During a portfolio review, a visibly frustrated VP of Product dropped the mic: 

“We have eight Agile Coaches and we’re still missing deadlines. What are they even doing?”

It wasn’t a rhetorical question. And one of the coaches decided to answer it, not with a defense of rituals or a report on coaching hours, but with a new set of questions:

  • What does your roadmap planning process look like?

  • Who decides what gets funded and when?

  • How often does customer feedback reshape your priorities?

  • How are you deriving these timelines (hint: they weren't involving the team's capacity in their discussions)

That single conversation shifted everything. They mapped how long it took to go from idea to outcome. They saw where decisions were delayed, how delivery teams were overloaded with projects that weren’t on the original plan, and how strategic goals had no room to pivot. Within a quarter, they’d reshaped how the roadmap was built, improved decision flow, and replaced “on time” with “on learning” as a goal.

The VP no longer asked what the coaches were doing. She started asking for their time. 

Did you know we should be helping facilitate stakeholders and product? What a big win we can make there.


What.

Too often, Agile Coaches and/or Scrum Masters are brought in as a bandage for delivery dysfunction. They’re expected to run ceremonies better, bump up velocity, or “get the teams more Agile.”

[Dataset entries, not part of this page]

Simulation summary

We ran BLYP on pyrochlore La2Hf2O7 (Fd-3m) (remark: the highest of several) and found that its ω<sub>LO</sub>(Γ) is 608 cm-1.

As measured, LiClO4 (Pnma) has a formation enthalpy of -381 kJ/mol (298.15 K). When lithium perchlorate (LiClO<sub>4</sub>) (Pnma) is calculated with PET-MAD (a learned potential that was trained on r²SCAN), at its own relaxed structure and not DFT's, the formation energy from the elements is -0.64 eV atom⁻¹.

We ran r²SCAN+D3 on BaSn<sub>5</sub> (P6/mmm) and found that its volume per atom is 29.7 A^3/atom.

In experiments on Mg (P63/mmc), the C33 is 61.7 GPa (hexagonal, single crystal, 293 K, ultrasonic), the C44 is 16.42 GPa (single crystal, 298 K, adiabatic, ultrasonic pulse) and the C66 is 16.9 GPa (hexagonal, single crystal, 298 K). We ran BLYP on hcp elemental magnesium and found that its elastic stiffness coefficient c<sub>33</sub> is 49.3 GPa, its elastic stiffness coefficient c<sub>44</sub> is 13.5 GPa and its elastic stiffness coefficient c<sub>66</sub> is 14.9 GPa.

We ran PBE+D3 on B<sub>2</sub>Co<sub>3</sub>Lu (P6/mmm) and found that its formation energy from the elements is -0.57 eV atom⁻¹.

When barite (barium sulphate) is calculated with optB88-vdW, the calculated electronic band gap is 6.20 eV.

Experiment gives K3B6O10Cl (R3m) a volume of 12.91 Å³/atom (293 K, diffraction). When KBOC (K<sub>3</sub>B<sub>6</sub>O<sub>10</sub>Cl) (R3m) is calculated with GGA-PBE, the volume per atom is 13.5 A^3/atom.

In experiments on PbF2 (Fm-3m), the electronic permittivity is 2.9 (fluorite, approximate value). We ran r²SCAN with independent particles and G0W0's gap on plumbous fluoride (PbF<sub>2</sub>) (Fm-3m) (using the r²SCAN-relaxed structure) and found that its electronic dielectric constant is 2.99.

We ran rev-vdW-DF2 on phenacite-type lithium orthomolybdate and found that its longitudinal velocity of sound is 4.74 km/s, its S-wave velocity V<sub>S</sub> is 2.38 km/s and its Debye temperature (Θ<sub>D</sub>) is 329 K.

In the lab, K2O2 (Cmce) shows a formation enthalpy of -494.1 kJ/mol, or -1.28 eV/atom (298.15 K). We ran LAK on dipotassium peroxide (K<sub>2</sub>O<sub>2</sub>) (Cmce) and found that its formation energy from the elements is -1.24 eV atom⁻¹.

When Mo2C (Pbcn) is measured, a = 4.731 Å (powder XRD, on the paper's own axes). When orthorhombic molybdenum hemicarbide is calculated with revPBE+D3, the unit-cell parameter a is 4.686 Å, the b lattice parameter is 5.984 Å and the unit-cell edge length c is 5.158 Å.

Experimentally, RbBr (Fm-3m) has a refractive index of 1.5528 (fcc, at 589 nm). We ran r²SCAN+rVV10 with independent particles and r²SCAN+rVV10's gap, at long wavelengths on rock-salt RbBr (Fm-3m) (on the r2SCAN+rVV10 structure) and found that its index of refraction (n) is 1.63 and its birefringence is 0.000.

{"formula": "orthorhombic YB3O6", "sg": "Ibam", "case": "F on the O site, Wyckoff position 8j (0.07, 0.16, 0), chemical potential limit giving the lowest defect formation energy", "xc": "r2SCAN with HSE06 band edges", "formation energy with the Fermi level at midgap [eV]": 1.00}
{"formula": "CuInTe2", "sg": "I-42d", "case": "V on Cu's site, in the growth that favours it most", "xc": "r2SCAN+rVV10 with HSE06 band edges", "formation energy with the Fermi level at midgap [eV]": 1.35}
{"formula": "tetragonal Sr2CuGaO3S", "sg": "P4/nmm", "case": "H at an interstitial site, in the growth environment that most promotes this defect", "xc": "r2SCAN with HSE06 band edges", "formation energy with the Fermi level at midgap [eV]": 1.81}
{"formula": "monoclinic K3PaSn2S6", "sg": "C2/m", "case": "N on the S site, Wyckoff 4i, x = 0.26, y = 0, z = 0.71, growth conditions giving the defect its lowest formation energy", "xc": "r2SCAN+rVV10 with HSE06 band edges", "formation energy with the Fermi level at midgap [eV]": 1.49}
DFT results

Task: estimate the PBEsol result for CaMgSi2Ge (Pm).
Answer: V/N 22.8 A^3/atom

Task: estimate the WC result for tetragonal barium lead strontium oxide Ba$_2$PbSrO$_4$ (No. 123).
Answer: m$_e$* 0.37 mₑ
Compound  Space group  System  Theory  Remark  Result  lab value
SrO  P6_3/mmc  -  r2SCAN meta-GGA  -  ΔE relative to the B1 phase 86.31 meV per atom  -
Al3PAs2  P3m1  -  GFN1-xTB (tight binding)  without LO-TO splitting  highest-frequency Γ mode without LO–TO splitting 408 cm⁻¹  -
CrB-type NbB  Cmcm  -  r2SCAN meta-GGA  without LO-TO splitting  highest-frequency Γ mode without LO–TO splitting 604 cm⁻¹  -
W2AlSb3  P-4m2  -  rSCAN  -  DOS near EF (about ±0.2 eV) 0.759 states/eV per atom  -
CsBaBr3  R-3c  -  TASK  doubtful  hole effective mass (harmonic mean over directions) 2.145 m0  -
SbRh3  Pm-3m  (001) biaxial strain, ε = +1.2%  HSE06 hybrid DFT  -  lowest optical-branch frequency at the BZ center (negative for an imaginary mode) 114.9 cm⁻¹  -
CuGeAsTe  R3m  -  DFT (PBEsol)  -  atomic volume 24.2 Å³/atom  -
InSiCN  P3m1  -  TM  -  atomic volume 12.5 Å³/atom  -
PbZrP2O8  P-3m1  lattice parameters set to BaZrP2O8 values  SevenNet-0 (machine-learned potential)  -  lowest optical-branch frequency at the BZ center (negative for an imaginary mode) -89.14 cm⁻¹  -
Heusler MgNi2Sb  -  -  SevenNet-0 (machine-learned potential)  -  enthalpy of formation -0.22 eV atom⁻¹  -
ordered Zr0.5Hf0.5N  R-3m  lattice parameters set to YHfN2 values  SCAN+rVV10  -  DOS near EF (about ±0.2 eV) 0.327 states/eV per atom; mean Fermi velocity ⟨vF⟩ 7.491 10⁵ m/s  -
Ba2AuSi  R3m  -  DFT (PBEsol)  -  DOS near EF (about ±0.2 eV) 0.765 states/eV per atom; mean Fermi velocity ⟨vF⟩ 3.116 10⁵ m/s; Voigt–Reuss–Hill shear modulus 7.10 GPa; VRH Young's modulus 18.46 GPa; stiffness matrix element C11 40.86 GPa; stiffness matrix element C12 4.63 GPa  -
TaIr  Pnma  -  HISS  doubtful: it includes the strain energy of another functional's geometry  total energy with respect to the P4/mmm structure -28.91 meV per atom  -
MgNbPt2  Cmmm  -  HSE06 hybrid DFT  -  atomic volume 15.7 Å³/atom  -
NaAg3HfSe4  P-43m  -  r2SCAN meta-GGA  -  atomic volume 27.9 Å³/atom  -
C40 CrSi2  P6222  -2% biaxial strain in the (0001) plane  BLYP  -  atomic volume 12.1 Å³/atom  unstrained CrSi2 (P6422): volume 12.02 Å³/atom (diffraction)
Calculations on an In atom (bonded to 5 O; 2.90 Å from the defect) at an O vacancy (charge 0; the missing O was bonded to 1 In, 1 Ga and 1 Zn; nearest metals In at 1.8 Å, Zn at 1.9 Å, Ga at 2.3 Å, In at 2.9 Å and In at 3.5 Å) in non-crystalline InGaZnO4 with HSE06 on r²SCAN geometries (remark: such values missed their lab check, which had only other elements; a learned potential made the glass) yield a quadrupole coupling C_Q of ¹¹⁵In of 288 MHz.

DFT (r2SCAN) predicts that Cu2Si (space group Immm, no. 71) has an average volume per atom of 11.9 Å³/atom.
r²SCAN+rVV10 predicts that CaH2At2 (space group C2/m, no. 12) has a shortest H–H bond length of 0.74 angstrom and a first-neighbor distance r(Ca–At) of 3.23 angstrom.
r²SCAN+U gives Ra4GdMn3O12 (space group R-3m, no. 166) a DOS(E_F) (with SOC) of 0.47 per eV per atom.
DFT (r2SCAN) predicts that LaNi2Zn10 (space group Fmmm, no. 69) has a ΔH_f of -0.24 eV atom⁻¹.
r²SCAN+rVV10 predicts that TiVSe2I2 (space group Imm2, no. 44) has a m_e* along a of 3.5 m0, a m_e* along b of 17 m0 and an effective electron mass in the c direction of 46 m0.
r²SCAN+rVV10 predicts that the 237Np Mössbauer spectrum of Tl4Y3NpSe8 (space group R-3m, no. 166) has a Np isomer shift relative to NpAl2 of 21 mm/s.
r²SCAN+rVV10 predicts that La3NBr6 (space group Pbca) has a first-neighbor distance r(La–N) of 2.29 angstrom and a first-neighbor distance r(La–Br) of 2.98 angstrom.
DFT (r2SCAN) predicts that Y2W2C3 (space group C2/m, no. 12) has an average volume per atom of 14.8 Å³/atom.
DFT (r2SCAN) predicts that CrRe2Se4 (space group P1) has an average volume per atom of 20.8 Å³/atom.
DFT (r2SCAN) gives ScZr2Fe3 (space group P4/mmm, no. 123) a g(E_F) of 1.04 per eV per atom.
DFT (r2SCAN) predicts that Mg14ZrSn (space group Amm2, no. 38) has a DOS(E_F) (with SOC) of 0.44 per eV per atom.
r²SCAN+rVV10 predicts that RbAlS3 (space group Cc, no. 9) has an elastic constant C46 of -5.5 GPa.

DFT results

r²SCAN gives an O atom (of a hydroxyl; neighbours Zn at 2.01 Å (which has 4 O), Zn at 2.03 Å (4 O), In at 2.19 Å (6 O); H at 1.004 Å; 1.0 Å from the defect) at interstitial H (charge +1; as a hydroxyl; nearest metals Zn at 2.4 Å, Zn at 2.4 Å, In at 2.6 Å, Zn at 2.7 Å and In at 2.9 Å) in a-InGaZnO4 model prepared by cooling at 3 K/ps (remark: not checked against measurements; a learned potential made the glass; without the cell's charged background, about 0.2 eV higher per unit of positive charge; with the core hole its sign may differ) an initial-state ΔBE(O 1s) vs. the O mean in the defect-free film of 0.73 eV and a change in the atom's initial-state O 1s binding energy on introducing the defect of 1.05 eV.

r²SCAN gives an O atom (bonded to 2 In and 2 Zn; 3.01 Å from the defect) at interstitial H (charge -1; as H on metal; nearest metals Zn at 1.7 Å, In at 2.0 Å, Zn at 2.4 Å, Ga at 3.2 Å and In at 3.2 Å) in non-crystalline In–Ga–Zn oxide with [In]:[Ga]:[Zn] = 4:2:3 (remark: not checked against measurements; a learned potential made the glass; usually not the lowest form at this charge; without the cell's charged background, about 0.2 eV higher per unit of positive charge; with the core hole its sign may differ) an initial-state ΔBE(O 1s) vs. the O mean in the defect-free film of -0.17 eV and a change in the atom's initial-state O 1s binding energy on introducing the defect of -0.11 eV.

r²SCAN predicts that an O atom (bonded to 3 In; 3.49 Å from the defect) at interstitial H (charge +1; as a hydroxyl; nearest metals Ga at 2.4 Å, In at 2.6 Å, In at 2.6 Å, In at 2.9 Å and In at 3.2 Å) in In-Ga-O in the amorphous phase (In:Ga at. ratio 1:1) (remark: not checked against measurements; a learned potential made the glass; without the cell's charged background, about 0.2 eV higher per unit of positive charge; with the core hole its sign may differ) has an initial-state ΔBE(O 1s) vs. the O mean in the defect-free film of -0.03 eV and a change in the atom's initial-state O 1s binding energy on introducing the defect of 0.02 eV.

r²SCAN gives an O atom (bonded to 2 In and 2 Zn; 3.02 Å from the defect) at an O vacancy (charge +2; the missing O was bonded to 2 In and 2 Zn; nearest metals Zn at 2.3 Å, In at 2.4 Å, Zn at 2.5 Å, In at 2.6 Å and Zn at 3.0 Å) in non-crystalline In–Ga–Zn oxide with [In]:[Ga]:[Zn] = 5:1:6 (remark: not checked against measurements; a learned potential made the glass; without the cell's charged background, about 0.2 eV higher per unit of positive charge; with the core hole its sign may differ) an initial-state ΔBE(O 1s) vs. the O mean in the defect-free film of 0.24 eV and a change in the atom's initial-state O 1s binding energy on introducing the defect of 0.20 eV.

But agility isn’t a performance patch. It’s a mindset shift. And coaching isn’t about rituals, it’s about rewiring how the organization thinks and operates.

Real Agile Coaches partner with leadership to explore how the business makes trade-offs, learns from failure, funds innovation, and builds sustainable delivery systems. They are pattern-shapers, not process-holders. 

They work across roles and functions, making the invisible friction in decision-making, incentives, and culture visible so it can be addressed.


So What?

When leaders expect coaches to enforce rituals instead of enabling transformation, they burn through talent and miss the opportunity. Good coaches leave. Teams disengage. And agility becomes a bureaucratic brand, not a competitive advantage.

It’s not that the coaches aren’t doing anything; it’s that they haven’t been asked to do the thing that actually changes outcomes: coaching the system, not just the teams.

When leaders shift their expectations from performance management to organizational development, they unlock the full potential of Agile coaching.


Now What?

Here’s what you can do:

  • Leaders: Invite your Agile Coaches into conversations about how roadmaps, budgets, and goals are formed, not just how sprints are tracked. Ask them what they see across teams, and where they’d invest coaching effort.

  • Agile Coaches: Stop waiting for permission to coach at the system level. Ask better questions. Help leaders see beyond velocity to flow, beyond throughput to alignment, beyond process to purpose.

  • Everyone: Recognize that the work of agility isn’t just at the team level. It lives in the choices leadership makes about how work is shaped, prioritized, funded, and delivered.


Let's Do This!

The most valuable Agile Coaches don’t just deliver Scrum. They elevate leadership.

  • They’re not measuring story points: they’re helping leaders measure what matters.

  • They’re not enforcing frameworks: they’re enabling flow.

  • They’re not managing output: they’re stewarding transformation.

So if you’re asking, “What are our coaches actually doing?” you may be missing the bigger question:

“What could they unlock if we let them?”